Let's assume that planck quantum foam-spawned universes are
mutation-catastrophe-subthreshold, and that generation of stable ones is
rare. Let's assume we can both boost (by many orders of magnitude) their
generation rate/shift their basic parameters by a) shifting the spectrum
of femtoscopic events into a high-energy scale (lots DIY deity particles
colliding) b) make them very special kind of events (special particles,
special energies, special everything).

Let's say our universe is open (bummer), and that fabrication of new ones
connected with traversable wormholes are impossible here (what a botched
design!). Soon the cosmos is full with superaltruistic supercivs, which
can maximize the generation of optimal, or nearly-optimal universes. At
the cost of their reduced lifetime: Good Gardening is incompatible with a
long life. If the supercivs are not homogenous, this would seem to make
for lots of dilemmas. (Why, the idiot altruist next door senselessly
wastes his resources! [lots of incomprehensible activities] That one has
teached him.)

Would you do such a thing, making the metacosmos a (much) better place to
live, at _your_ costs?

Gods'R'Us? Or Devils'R'Us?

> Note that this does not explain where the universe creator came from.

I think such questions are meaningless in a fluctuating multiverse, for
they are rooted in beliefs of monkeys with an euclidian spacetime habitat.
A pseudoproblem, like hen & egg precedence, or looking for edges in a
hypertoroidal spacetime.

> It is possible that the universe in which he lives is fundamentally
> different from our own in ways we can't currently imagine, and is such
> that life can exist automatically. He then created our universe to
> explore the possibility of how our kind of life would work, which is
> only possible within this narrow and special range (an advanced version
> of the way we play with different rules for cellular automata, and find
> that only a limited set of rules lead to interesting behavior).

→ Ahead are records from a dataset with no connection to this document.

## Th3SbAs3 (space group P4/nmm)
ML-hybrid DFT (HSE06) results
estimated bandgap energy: 0.0 eV

## cadmium metatitanate (CdTiO₃) (space group Pna2₁), (001) facet
ML-r2SCAN+rVV10 results
surface energy γ: 1.4 J m-2

## KNbₓSb₁₋ₓO₃ (x = 0.75)–strontium stannate heterointerface, (001) orientation, at the in-plane lattice constant of LaGa₀.₇₅Sc₀.₂₅O₃
an ML model of a dielectric-dependent hybrid + SOC results
remark: this method failed a lab check
conduction band step from KNb₀.₇₅Sb₀.₂₅O₃ to SrSnO₃: 1.0 eV

## Sr₂Ca(AsO₄)₂ (space group R3̄m), (112̄0) facet
ML-DFT (r2SCAN) results
surface energy γ: 0.7 J m-2

## Y4ZnAl3 (space group Pmm2)
ML-DFT (r2SCAN) results
Drude plasma frequency: 2.9 eV

## a-P₀.₆Ce₀.₄O₂.₃/tungsten disulfide monolayer gate stack
ML-r2SCAN with hybrid band edges results
remark: a learned potential made the glass; this method failed a lab check
ΔEc (barrier for electrons): 0.9 eV

## Ba0.5Sr0.5ZrO3/BaTiO3 on SrZr0.5Hf0.5O3(001)
an ML model of a dielectric-dependent hybrid + SOC results
remark: this method failed a lab check
valence band step from BaTiO₃ to Ba₀.₅Sr₀.₅ZrO₃: -0.9 eV

## P4̄m2 InGaP₂(001) [zincblende (100)] grown on R3̄m KNdTe₂(101̄4)
ML-r2SCAN+rVV10 with HSE06 band edges results
remark: 4f levels left out
valence band step from KNdTe₂ to InGaP₂: 0.2 eV

## cobalt aluminide/O-terminated diamond(100)
ML-r2SCAN with HSE06 band edges results
remark: this method failed a lab check
Schottky barrier to the conduction band: 3.4 eV

## BiAlSe₂ (space group R3̄m)
ML-DFT (r2SCAN) results
Drude plasma frequency: 4.7 eV

## amorphous Al83Hf17 oxide
ML-r2SCAN+rVV10 results
remark: a learned potential made the glass
elastic modulus (E): 160 GPa

## NaCu₃NiPb₄Se₉ (space group P4̄m2), (110) facet
ML-r2SCAN+rVV10 results
surface energy γ: 0.4 J m-2

## Ni₇Tl₄ (space group P3₁21)
ML-DFT (r2SCAN) results
shear modulus: 31 GPa

## LaOs₂Si₂ (space group Fddd)
ML-DFT (r2SCAN) results
Drude plasma frequency: 3.0 eV

## Pa3̄ palladium diarsenide (110)/P6₃/mmc BaAgP(101̄0) junction
ML-r2SCAN+rVV10 results
remark: this method failed a lab check
ideal work of separation (W_sep): 1.1 J m-2

## a-Al₀.₅₂La₀.₃₈Si₀.₁O₁.₅₅
an ML model of a learned potential results
density (d): 4.4 g/cm³

## β-Al₀.₅In₀.₂₅Ga₁.₂₅O₃–β-(AlₓGa₁₋ₓ)₂O₃ (x = 0.75) heterointerface, (001) orientation, at the in-plane lattice constant of β-Al₀.₅Sc₁.₅O₃
an ML model of a dielectric-dependent hybrid + SOC results
remark: this method failed a lab check
valence band step from β-Al₁.₅Ga₀.₅O₃ to β-Al₀.₅In₀.₂₅Ga₁.₂₅O₃: 0.4 eV

## Fe₂IrBe (space group P4/nmm)
ML-DFT (r2SCAN) results
shear modulus: 101 GPa

## Ir3B (space group Pnma), (001) surface
ML-DFT (r2SCAN) results
electron work function: 5.4 eV

## nickel monophosphide/indium arsenide (100)
ML-r2SCAN with HSE06 band edges results
remark: this method failed a lab check
Schottky barrier to the conduction band: -0.3 eV

## body-centered cubic elemental tantalum, dilute solid solution of strontium
ML-DFT (r2SCAN) results
heat of solution ΔH_sol from the pure element: 4.2 eV

## Fm-3m GdSb(100) on R-3m PdCoO2(01-15)
ML-r2SCAN+rVV10 results
remark: this method failed a lab check
ideal work of separation (W_sep): 2.2 J m-2

## a-Al₂O₃ with a largely disordered nickel beryllide overlayer
ML-DFT (r2SCAN) results
remark: a learned potential made the glass; this method failed a lab check
WF_eff: 4.2 eV

## Hf₃Br₂N₄O₂₁ (space group P1), (010) facet, from the bulk band edges
ML-r2SCAN+rVV10 results
ionization potential: 8.6 eV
# Machine-learning estimates

ML-r²SCAN predicts that the interface between PdV and SiO2 (remark: a learned potential made the glass; this method failed a lab check) has a WF_eff of 4.37 eV.

ML-HSE06 predicts that TmZn3TeAsH [P1] (remark: 4f levels left out) has a predicted band gap of 0.68 eV.

ML-HSE06 predicts that the (001) surface of BaYBS4 [P21/m] (from the bulk band edges) has an ionization energy of 3.50 eV.

ML-GGA-PBEsol predicts that intermetallic Rh6MgIn5 [C2/m] has a modulus of elasticity in shear of 76 GPa.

Surrogate-model predictions for real and hypothetical materials:

When the Sc (0001)/SiC (110) (zinc blende type) interface is calculated with ML-r2SCAN+rVV10 (remark: this method failed a lab check), the ideal work of separation (W_sep) is 3.96 J/m^2. When the Pt (001)/Ti-terminated 211 MAX-structured Ti2SC (0001) interface is calculated with ML-r2SCAN+rVV10 (remark: this method failed a lab check), the ideal work of separation (W_sep) is 6.10 J/m^2. When the Ce (001)/scheelite-structured LiYF4 (112) interface is calculated with ML-r2SCAN+rVV10 (remark: this method failed a lab check), the ideal work of separation (W_sep) is 0.71 J/m^2. When the Re (0001)/bixbyite-structured Y2O3 (110) interface is calculated with ML-r2SCAN+rVV10 (remark: this method failed a lab check), the ideal work of separation (W_sep) is 1.46 J/m^2. We ran ML-r2SCAN+rVV10 on Rh(001) on N-ended TaN(0001) (tungsten carbide structure) (remark: this method failed a lab check) and found that its ideal work of separation (W_sep) is 4.02 J/m^2. We ran ML-r2SCAN+rVV10 on the Rh (111)/rock salt-structured VC (001) interface (remark: this method failed a lab check) and found that its ideal work of separation (W_sep) is 3.55 J/m^2. We ran ML-r2SCAN+rVV10 on the Sr (001)/rock salt-structured KCl (001) interface (remark: this method failed a lab check) and found that its ideal work of separation (W_sep) is 0.19 J/m^2. We ran ML-r2SCAN+rVV10 on the Tl (0001)/rock salt-structured VC (001) interface (remark: this method failed a lab check) and found that its ideal work of separation (W_sep) is 1.04 J/m^2. When Al(111) on Mo2C(111) (ζ-Fe2N structure) is calculated with ML-r2SCAN+rVV10 (remark: this method failed a lab check), the ideal work of separation (W_sep) is 3.22 J/m^2. When the Ni (111)/wurtzite-structured BeO (10−10) interface is calculated with ML-r2SCAN+rVV10 (remark: this method failed a lab check), the ideal work of separation (W_sep) is 0.93 J/m^2. We ran ML-r2SCAN+rVV10 on the Pt3Sn (111)/orthorhombic perovskite-structured SrSnO3 (001) interface (remark: this method failed a lab check) and found that its ideal work of separation (W_sep) is 1.44 J/m^2. We ran ML-r2SCAN+rVV10 on TiAl(101) on W2B(101) (CuAl2 structure) (remark: this method failed a lab check) and found that its ideal work of separation (W_sep) is 4.62 J/m^2.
crystal & symmetry & case & theory & total energy change on exchanging the positions of two nearby atoms [eV] \\
\hline
ThVCu₂P₂Pd₂ & P2₁/m, monoclinic & thorium–palladium anti-site defect pair, charge: 0 & ML-r2SCAN & 3.0 \\
CsPaGeO5 & C2/c & Ge and Pa on each other's sites, charge: 0 & ML-r2SCAN & 2.8 \\
CaSb₂ & P2₁/m, monoclinic & antimony–calcium anti-site defect pair, charge: 0 & ML-r2SCAN+rVV10 & 1.9 \\
AlBSb₂ & Pmm2, orthorhombic & boron–antimony anti-site defect pair, charge: 0 & ML-r2SCAN & 2.1 \\
Sr5Mg24Zr6Sc21 & I-43m & Mg and Sr on each other's sites, charge: 0 & ML-r2SCAN & 0.5 \\
Zn₄OSe₃ & R3m, rhombohedral & oxygen–zinc anti-site defect pair, charge: 0 & ML-r2SCAN+rVV10 & 5.3 \\
MnPtSb & P6̄2m, hexagonal & manganese–platinum anti-site defect pair, charge: 0 & ML-r2SCAN & 0.7 \\
Hf₅Pd₄Ag & P4/mmm, tetragonal & silver–palladium anti-site defect pair, charge: 0 & ML-r2SCAN & -0.1 \\
ordered Ga₀.₈₇₅Al₀.₁₂₅As & F4̄3m, cubic & aluminum–gallium anti-site defect pair, charge: 0 & ML-r2SCAN+rVV10 & 0.0 \\
Mo₃Rh₄Sb₄ & Immm, orthorhombic & antimony–rhodium anti-site defect pair, charge: 0 & ML-r2SCAN & 2.3 \\
Cu₅Ge₂S₇ & C2, monoclinic & copper–germanium anti-site defect pair, charge: 0 & ML-r2SCAN & 1.3 \\
MoRu₃ & P6̄m2, hexagonal & ruthenium–molybdenum anti-site defect pair, charge: 0 & ML-r2SCAN & -0.4 \\
V3MoO7 & P212121 & V and Mo on each other's sites, charge: 0 & ML-r2SCAN+U & 0.7 \\
Mg₂Sc₂O₅ & R3m, rhombohedral & scandium–magnesium anti-site defect pair, charge: 0 & ML-r2SCAN & -0.3 \\
TbGeSe₃ & R3̄, rhombohedral & germanium–terbium anti-site defect pair, charge: 0 & ML-r2SCAN & 2.1 \\
Ca3Sb2 & P-3m1 & Sb and Ca on each other's sites, charge: 0 & ML-r2SCAN & 5.2 \\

- C12H7Br2N [P2_1], N antisite on the C site: ML-DD-RSH-CAM (remark: further charges may be stable) donor level (0/+) above Ev 1.5 eV
- TiSn3O8 [Immm], Cl-for-O substitution: ML-HSE06 (remark: further charges may be stable) donor level (0/+) above Ev 3.1 eV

ML-r2SCAN predicts that Cs2TiTeO6 [R3, No. 146] has an electronic permittivity by r2SCAN of 3.5. ML-r2SCAN predicts that Mn3RhGaBe2Ge2 [Amm2, No. 38] has a phonon-limited resistivity at 300 K of 56 μΩ cm. ML-r²SCAN with HSE06 band edges predicts that V3Pd on Ga2AsP(001) (remark: this method failed a lab check) has an electron barrier of 1.0 eV. ML-r²SCAN+rVV10 predicts that Ba3Sr3Sb2AsP [C2/c, No. 15] has a hole mass of 1.1 m_e. ML-r²SCAN+rVV10 with HSE06 band edges predicts that GeSe(100) (Pnma) contacted by PtTe(0001) (R-3m) (remark: this method failed a lab check) has an electron barrier of 1.0 eV. ML-r²SCAN+U predicts that La2Sr2O5 [Cmcm, No. 63] has an estimated band gap of 3.6 eV. ML-r²SCAN+rVV10 predicts that amorphous Al85B15 oxide (remark: a learned potential made the glass) has a formation energy of -3.1 eV/atom. ML-r2SCAN predicts that Y6CoPt4 [Pnma, No. 62] has a formation energy of -1.0 eV/atom. ML-r²SCAN+rVV10 predicts that amorphous Mo76Sc16Hf8 oxide (remark: a learned potential made the glass) has a formation energy of -2.6 eV/atom. ML-r2SCAN gives a-Hf0.25B0.19P0.56 (remark: a learned potential made the glass) a formation energy of -0.6 eV/atom. ML-r2SCAN predicts that LaCu [Pnma] has a phonon-limited resistivity at 300 K of 86 μΩ cm. ML-r2SCAN gives Sr2PtPbAuF12 [P2_1, No. 4] a hole mass of 19 m_e. ML-r²SCAN with HSE06 band edges gives La on Ca's site in Ca2MgO3 [P-3m1] (in the growth that favours it most) (remark: further charges may be stable) a formation energy with Fermi level in mid gap of -0.4 eV. ML-r2SCAN predicts that Ca5SnV12O36 [C2/m, No. 12] has an estimated band gap of 1.4 eV. ML-r2SCAN gives HfTiCu2Si2 [P-3m1, No. 164] a phonon-limited resistivity at 300 K of 30 μΩ cm. ML-r²SCAN+rVV10 predicts that a-Sn0.76Zn0.16Hf0.08O1.84 (remark: a learned potential made the glass) has a formation energy of -1.9 eV/atom.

Properties predicted by machine learning for materials that may not exist (not calculations)

Calculations on crystalline Au₃Ta deposited on a-ZrO₂, interfacial oxygen 2 nm⁻² with ML-DFT-r2SCAN (remark: a learned potential made the glass) yield an unrelaxed W_sep of 2.91 J/m².
With ML-r2SCAN+rVV10, we obtain for Cu2MgSiTe4 in I-4 an electron effective mass m* of 0.44 m_0.
With ML-DFT-r2SCAN, we obtain for a (123)-oriented surface of orthorhombic ordered ScTe₀.₂Se₀.₈ in Immm, no. 71 a γ_surf of 0.44 J/m².
Calculations on orthorhombic In₄Al₄S₉O₃ in P2₁2₁2₁, no. 19 with ML-r2SCAN+rVV10, quasi-harmonic to first order yield a r²SCAN orientation-averaged coefficient of linear thermal expansion at 300 K of 5.9 ×10⁻⁶ K⁻¹.
Calculations on Fe migration by the vacancy mechanism in Fe in Fm-3m (path: the easiest) with ML-r2SCAN on a learned potential's paths yield a migration barrier of 0.66 eV.
Calculations on BaCa12In2Ga10Ag2 in Im-3m with ML-DFT-r2SCAN yield a ΔE_f of -0.44 eV/atom.
Calculations on amorphous Nb–As–Te (40 at.% Nb, 23 at.% As and 37 at.% Te) with ML-r2SCAN+rVV10 (remark: a learned potential made the glass) yield a dens. of 6.21 g/cm^3.
With ML-DFT-r2SCAN, we obtain for tetragonal In₃ZnZr₂ in I4₁md, no. 109 a ΔE_f of -0.36 eV/atom.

Estimates, from a fitted model

For each compound: ML-estimated band gap [eV]; ML-estimated Debye temperature [K]
Fe4Ge3O12SeZn3, 2.57, 389
Rb2SnTe4Zn, 1.24, 142
CuLiS3Yb, 1.47, 271
KMgP0.64V0.36O4, 3.70, 445
B0.02Si0.98, 1.07, 608
La2NiO6P, 3.49, 446
Al0.15In0.85As, 0.71, 254
NaYb0.9In0.1S2, 2.52, 275
Be7GeN6, 4.33, 1085
C2I5LiO7Te3, 2.26, 160
Cu0.9Ag0.1In5S8, 1.35, 258
TaTl2AgSe4, 1.69, 112
Ba2HgS3, 2.43, 203
Ag0.05I3Na0.95O13V2, 2.26, 292
BeP2, 1.70, 675
As2Br3Hg3Tl, 1.74, 123
BiOCl0.09I0.91, 1.74, 149
NaS6Sb, 2.16, 205
H3I3TeTi, 1.71, 143
Hg2ZnO3, 2.15, 180
Eu1.6Pr0.4O3, 3.60, 360
N2ZnZr, 2.52, 491
Sb2H20WC6Cl8, 2.88, 182
As2O12Se3, 4.61, 328
Ni2Ti0.4Zr0.6S4, 0.51, 360
Bi1.9Cr0.1N4O13, 3.08, 231
Be3Cd9As8, 0.64, 219
AsS4Sb, 1.97, 205
RbCuBr3, 1.73, 136
Tl2Te0.85Sn0.15I6, 1.46, 103
C2MnO2, 3.39, 414
Y2S2Se0.04Te0.96, 2.27, 250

SrCa<sub>2</sub>Y<sub>3</sub>Ni<sub>6</sub>As<sub>6</sub> (space group P-3m1)
functional: ML-r2SCAN
longitudinal sound velocity: 5.07 km/s

copper aluminum oxide CuAl<sub>4</sub>O<sub>7</sub> (space group Cmcm)
functional: ML-r2SCAN
longitudinal sound velocity: 8.72 km/s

ML estimates for materials that may not exist

formula & theory & γ$_{int}$ [J/m^2] \\
\hline
Ta$_{3}$B$_{4}$/ZnO (000$\bar{1}$) Schottky junction & ML-r2SCAN & -0.53 \\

Machine-learning estimates for real and hypothetical materials (not simulated directly)

| compound | symmetry | method | DOS at the Fermi level [per eV per atom] |
|---|---|---|---|
| Fe4Ba16H3O | R3 | ML-r2SCAN meta-GGA | 0.64 |
| NaSi3AgB | P6/mmm | ML-r2SCAN meta-GGA | 0.194 |
| lanthanum platinum arsenide (La2PtAs) | Cmcm | ML-r2SCAN+rVV10 | 0.61 |
| YbAl4Si3Ni8 | P2/m | ML-DFT (PBEsol) | 0.584 |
Machine-learning estimates (not first-principles results)

We ran ML-DFT-r2SCAN on a Ce4 Cl3 N1 Se3(100) slab in Cmc2₁, #36 and found that its E_surf is 0.38 J m-2. When Fe1 Pt1 Sc2 in P4/mmm, #123 is calculated with ML-DFT-r2SCAN, the Drude plasma energy ħΩ_p is 4.77 eV. When Ac3 Cu9 Na1 Pd9 in I4/mmm, #139 is calculated with ML-DFT-r2SCAN, the Drude plasma energy ħΩ_p is 3.57 eV. When Pr3Si2B15 in Imm2 is calculated with ML-DFT-r2SCAN, the formation enthalpy is -0.45 eV atom⁻¹. We ran ML-DFT-HSE06 on a nitrogen dopant on a selenium site in ordered Mg₀.₂₅Cd₀.₇₅Se in P-43m, #215 (remark: further charges may be stable) and found that its (0/-1) charge transition level above the VBM is 0.32 eV. We ran ML-r2SCAN+rVV10 on a-Si–Mg–Ta–O (26.5 at.% Si, 3.7 at.% Mg, 3.7 at.% Ta and 66 at.% O) (remark: a learned potential made the glass) and found that its per-atom formation energy is -2.96 eV atom⁻¹. We ran ML-r2SCAN+rVV10 on BaI₂(001)/AgAlS₂(101) (remark: this method failed a lab check) and found that its W_sep is 0.54 J m-2. We ran ML-r2SCAN+rVV10 with HSE06 band edges on the Rb₂TeCl₆(110)/Ba₂ZnAs₂(010) heterointerface and found that its valence-band edge of Rb₂TeCl₆ above that of Ba₂ZnAs₂ is -2.52 eV. When Mn3MoO5 in P21/c is calculated with ML-DFT-r2SCAN, the estimated VBM–CBM gap is 0.58 eV. When CuSr8Hg6MoTe16 in Cm is calculated with ML-DFT-HSE06, the estimated VBM–CBM gap is 0.52 eV. We ran ML-DFT-r2SCAN on ZrTiO2 in P-6 and found that its bulk modulus K is 211 GPa. When V6Rh5Pd in P2/m is calculated with ML-DFT-r2SCAN, the electrical resistivity at 300 K is 44.1 μΩ-cm.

HgSn7(SSiN)8F8 [Cm] / ML-HSE06+D3 / ρ 4.2 g cm⁻³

{"formula": "tetragonal HoSF", "sg": "P4/nmm", "xc": "ML-r²SCAN", "vibrational free energy (100 K) [meV/atom]": 38.4}
{"formula": "orthorhombic Ag6AuSn", "sg": "Pmm2", "xc": "ML-r²SCAN", "universal anisotropy index": 0.43}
At the ML-r2SCAN meta-GGA level, Np₄V₃ZnC₆ [Pm, no. 6] shows a magnetisation of 0.015 T.

At the ML-r2SCAN meta-GGA level, Ag₂TiSeO₆ [R3̄, no. 148] shows a hole mass (along c) of 3.3 m_e.

According to ML-r²SCAN + SOC, C₂OF₆ [C2, no. 5] has a conduction spin splitting of 0.0 meV.

According to ML-r2SCAN meta-GGA, SrAgF₃(001) surface [Pnma, no. 62] has a filled surface states above valence top of 0.144 eV.

According to ML-r²SCAN + SOC, Fr₃CrH₆ [Fm3̄m, no. 225] has a r2SCAN gap with the coupling of 2.92 eV.

According to ML-r2SCAN meta-GGA, Ca₂(PO₃)(OH)₃ [P6̄2m, no. 189] has a total infrared intensity of 7900 km/mol.

According to ML-r²SCAN+rVV10, ScIn₈SbS₄N₂ [Fmmm, no. 69] has an interband ε2 (1 eV) of 15.0.

According to ML-r2SCAN meta-GGA, NaCr₆Ga₃Te₁₃ [I4₁md, no. 109] has a lead of parallel spins over the best other order of 11 meV per magnetic atom.

According to ML-r²SCAN+rVV10 with HSE06 band edges, orthorhombic Sb₂Se₃(100) deposited on cubic BaSnO₃(100) has a conduction offset (film less substrate) of 0.49 eV.

At the ML-r2SCAN meta-GGA level, Y₂HfGe₂₁ [Pcca, no. 54] shows a Debye temperature of 341 K.

At the ML-r2SCAN meta-GGA level, Ba₄N₃Ga [Pmm2, no. 25] shows an absorption of a small sphere in water (700 to 1350 nm) of 6.33 μm²/μm³.

At the ML-r2SCAN meta-GGA level, Fe₁₁In [I4₁/amd, no. 141] shows an absorption of a small sphere in water (700 to 1350 nm) of 5.31 μm²/μm³.

According to ML-r2SCAN meta-GGA, La₃Ni₄Si₂ [C2/m, no. 12] has a resistivity times mean free path along best axis of 14.6 ×10⁻¹⁶ Ω m².

According to ML-r²SCAN+rVV10, RbSr₆PuSb₄Se₂₀ [Pmn2₁, no. 31] has an elastic constant (C12) of 22 GPa.

At the ML-r²SCAN+rVV10 level, PdPtS4 [Immm] shows a gap slope with pressure of -160 meV/GPa.

According to ML-r2SCAN meta-GGA, Ba₃P₂F₄ [P4/mmm, no. 123] has a cohesive energy of 4.94 eV/atom.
Properties predicted by machine learning for known or invented materials

ML-r2SCAN+rVV10 run on film of Tl(0001) on HfO2(001) (tetragonal zirconia structure) (remark: this method failed a lab check) finished: W_sep = 0.43 J/m^2
ML-r2SCAN+rVV10 run on film of Sn(100) on ZnO(10−10) (wurtzite type) (remark: this method failed a lab check) finished: W_sep = 0.94 J/m^2
ML-r2SCAN+rVV10 run on CuPd(110) on Ti-ended Ti2AlN(0001) (211 MAX structure) (remark: this method failed a lab check) finished: W_sep = 5.04 J/m^2
ML-r2SCAN+rVV10 run on Pb(001) on TaN-ended TaN(10−11) (tungsten carbide structure) (remark: this method failed a lab check) finished: W_sep = 1.48 J/m^2
ML-r2SCAN+rVV10 run on film of TiN(001) on SrO(001) (rock salt type) (remark: this method failed a lab check) finished: W_sep = 0.68 J/m^2
ML-r2SCAN+rVV10 run on film of Na(110) on Mo-terminated MoC(0001) (tungsten carbide type) (remark: this method failed a lab check) finished: W_sep = 1.30 J/m^2
ML-r2SCAN+rVV10 run on film of Rh(111) on Hf-terminated HfB2(0001) (aluminium diboride type) (remark: this method failed a lab check) finished: W_sep = 6.14 J/m^2
ML-r2SCAN+rVV10 run on film of Na(110) on TiSi2(010) (C54 structure) (remark: this method failed a lab check) finished: W_sep = 1.11 J/m^2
Q: What does ML-HSE06 give for substitutional lithium on the zinc site (LiZn) in Sm2Zn12Te9Se3S4 (#62) (remark: further charges may be stable; 4f levels left out)?
A: The (0/−) defect level above the top of the valence band is 0.1 eV.

Task: estimate the ML-r2SCAN+rVV10 with HSE06 band edges result for K vacancy in KLiCu2Te2 (C2/m) (remark: further charges may be stable).
Answer: (0/−) defect level above the top of the valence band 0.0 eV

Q: What does ML-r2SCAN with HSE06 band edges give for a nitrogen self-interstitial (N_i) in Sr(SCN)2 (#15) (remark: further charges may be stable)?
A: The (0/−) defect level above the top of the valence band is 2.4 eV.

Q: What does ML-DD-RSH-CAM give for a fluorine-site vacancy (VF) in Ga2GeO4F2 (#62) (remark: further charges may be stable)?
A: The (0/−) defect level above the top of the valence band is 6.5 eV.

Task: estimate the ML-HSE06 result for a cesium-site vacancy (VCs) in CsAuIn2O4 (#187) (remark: further charges may be stable).
Answer: (0/−) defect level above the top of the valence band 0.1 eV

Q: What does ML-HSE06 give for substitutional boron on the indium site (BIn) in AgIn2PSe2 (#119) (remark: further charges may be stable)?
A: The (0/−) defect level above the top of the valence band is 1.1 eV.

Q: What does ML-HSE06 give for substitutional zinc on the silicon site (ZnSi) in Ag2HgSiS4 (#31) (remark: further charges may be stable)?
A: The (0/−) defect level above the top of the valence band is 0.4 eV.

Task: estimate the ML-r2SCAN with HSE06 band edges result for substitutional indium on the silicon site (InSi) in Ca2SiO4 (#62) (remark: further charges may be stable).
Answer: (0/−) defect level above the top of the valence band 2.0 eV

As Moravec has argued, usurping God would require quite a collaboration on
his part. This may be different if our metalevel is sufficient high, and
not isolated as e.g. Ray's networked Tierra is. One hypothetical path to
Singularity is (spontaneous, or induced) complexity explosion of agents in
future network matrix. Maybe we _should_ be looking for a bug in the
metalevel (notice that many systems, as cellular automata, can be
implemented to be provably uncrashable). What's the particle physicist's
equivalent of crashme, and would it be a wise thing to try?

> Of course there are alternate explanations for this coincidence. It
> may be that all possible universes exist, and only those for which the
> constants are such as to allow the formation of life do have life form.
> But that is not a much simpler theory than the one which says that
> we were formed out of another universe; both require the existence of
> universes that we otherwise have no evidence for.